Scrap Your Reprinter

Back in 2013, Andrew Rice and I were doing some initial groundwork on how to build tools to help scientists write better code (e.g., with the help of refactoring tools and verification tools). We talked to a lot of scientists who wrote Fortran almost exclusively, so we started creating infrastructure for building tools to work on Fortran. This was the kernel of the CamFort project for which we got an EPSRC grant in 2015 (which is ongoing). The CamFort tool now has a couple of fairly well developed specification/verification features, and a few refactoring features. Early on, I started building everything in Haskell using the brilliant uniplate library, based on the Scrap Your Boilerplate [1] work. This helped us to get the tool off the ground quickly by utilising the power of datatype generic programming. Fairly quickly we hit upon an interesting problem with building refactoring tools: how do you output source code for a refactored AST whilst preserving all the original comments and white space? It is not enough just to pretty print the AST, unless your AST contains all the comments and layout information. Building a parser to capture all this information is extremely hard, and we use a parser generator which limits flexibility (but is really useful for a large grammar). Another approach is to output patch/edit information for the original source code, calculated from the AST.

In the end, I came up with a datatype generic algorithm which I call the reprinter. The reprinter takes the original source code and an updated AST (which contains location information) and maps them into a new piece of source code. Here is an illustration which I’ll briefly explain:


Some source text (arithmetic code in prefix notation here) is parsed into an AST. The AST contains the “spans” of each syntactic fragment: the start position and end position in the original source code (for simplicity in this illustration, just the column number is represented). Some transformation/refactoring is applied next. In this case, the transformation rewrites redundant additions of 0, which happens in the node coming from source locations 10 to 16. The refactored node is marked in red. The reprinting then runs, stitching together the original source code with the updated source tree. A pretty printer is used to generate code for any new nodes, but all the original source text for the other nodes is preserved. The cool thing about this algorithm is that it is datatype generic: it works for any datatype, with some modest side conditions about storing source spans. The implementation uses the Scrap Your Zipper [2] library to do a context-dependent generic traversal of a datatype. In essence, the algorithm is similar to what one might do if you were to spit out edit information from an AST, then apply this to a piece of source text. But, the algorithm does this generically, and in a single simultaneous pass of the AST and the input source text.

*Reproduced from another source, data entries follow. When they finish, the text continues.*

*CCHCH₂CHC → *CCHCHCHC + *H over Ir(111)
functional: rev-vdW-DF2
remark: this method missed its lab check
activation barrier from the adsorbed reactant: 1.09 eV

conversion of the ring species cyclo[C(CH₂CH₃)CH(O)CHCHCHCH]* to cyclo[C(CH₂CH₂)CH(O)CHCHCHCH]* with release of H* onto Ru(101̄1)
functional: rev-vdW-DF2
remark: this method missed its lab check
activation barrier from the adsorbed reactant: 0.57 eV

the reaction AlH(CH3)F* → AlH(CH3)* + F* on Al-terminated RuAl(100)
functional: optB88-vdW//rev-vdW-DF2
remark: the same calculation in rev-vdW-DF2 missed its lab check
activation barrier from the adsorbed reactant: 1.02 eV
energy of the transition state relative to the gas-phase reactant: -1.35 eV

*CH₂C(O)O → *CHC(O)O + *H over Mo(110)
functional: optB88-vdW//rev-vdW-DF2
remark: the same calculation in rev-vdW-DF2 missed its lab check
activation barrier from the adsorbed reactant: 1.20 eV

*AlH₂Cl → *AlHCl + *H over W(110)
functional: optB88-vdW//rev-vdW-DF2
remark: the same calculation in rev-vdW-DF2 missed its lab check
activation barrier from the adsorbed reactant: 0.03 eV
energy of the transition state relative to the gas-phase reactant: -3.22 eV

surface reaction SiH₂N(CH₃)₂_ads → SiHN(CH₃)₂_ads + H_ads on C54-type TiSi₂(131) terminated by both Si and Ti atoms (axis convention a < b < c)
functional: r2SCAN+rVV10//rev-vdW-DF2
remark: the same calculation in rev-vdW-DF2 missed its lab check
activation barrier from the adsorbed reactant: 0.86 eV

H atom transfer from adsorbed SiHCl to the Si-terminated CoSi₂(111) surface, leaving SiCl*
functional: rev-vdW-DF2
remark: this method missed its lab check
activation barrier from the adsorbed reactant: 0.88 eV

conversion of the ring species cyclo[CH(O)CHCHCHCH]* to cyclo[CCH(O)CHCHCH]* with release of H* onto Rh(211)
functional: r2SCAN+rVV10//rev-vdW-DF2
remark: the same calculation in rev-vdW-DF2 missed its lab check; the slab's lower magnetic state isn't used
activation barrier from the adsorbed reactant: 0.53 eV

bond-breaking step that turns adsorbed CH₃CH₂CHC into adsorbed CH₃CHCHC plus hydrogen adatom on Ni/Si-terminated NiSi(111)
functional: r2SCAN+rVV10//rev-vdW-DF2
remark: the same calculation in rev-vdW-DF2 missed its lab check
activation barrier from the adsorbed reactant: 1.27 eV

MoO(OH)* → MoO* + OH* on Si-terminated tetragonal MoSi₂(112)
functional: r2SCAN+rVV10//rev-vdW-DF2
remark: the same calculation in rev-vdW-DF2 missed its lab check
activation barrier from the adsorbed reactant: 0.93 eV

BBB_ads → B2_ads + B_ads step on the Ru/Si-terminated surface of CsCl-type RuSi(110)
functional: RPBE//rev-vdW-DF2
remark: the surface itself rearranges; the saddle has no imaginary mode on a rigid slab
activation barrier from the adsorbed reactant: 1.23 eV

SiF₂I(a) → SiFI(a) + F(a) on the Si-terminated (112) face of the tetragonal polymorph of WSi₂
functional: optB88-vdW//rev-vdW-DF2
remark: the same calculation in rev-vdW-DF2 missed its lab check
activation barrier from the adsorbed reactant: 0.44 eV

I’ve always thought it was a cute and useful algorithm, which combined some cool techniques from functional programming.  As with all the “Scrap Your X” libraries it saves huge amounts of time and messing around, especially when your AST representation keeps changing (which it did/does for us). The algorithm is really useful anywhere you need to update human-written source code in a layout-preserving way; for example, IDEs and refactoring tools but also in interactive theorem provers and program synthesis tools, where you need to synthesise source text into some existing human-written code. This is one of the ways it is used in CamFort, where specifications are synthesised from code analysis data and then inserted as comments into user code.

This summer, I was fortunate enough to have the resources to hire several interns. One of the interns, Harry Clarke, (amongst other things) worked with me to tidy up the code for the reprinter, add some better interfaces, make it usable as a library for others, and write it all up. He presented the work at IFL 2017 and the pre-proceedings version of the paper is available. We are working on a post-proceedings version for December, so any comments gratefully appreciated.

[1] Lämmel, Ralf, and Simon Peyton Jones. Scrap your boilerplate: a practical design pattern for generic programming. Vol. 38. No. 3. ACM, 2003.

[2] Adams, Michael D. “Scrap your zippers: a generic zipper for heterogeneous types.” Proceedings of the 6th ACM SIGPLAN workshop on Generic programming. ACM, 2010.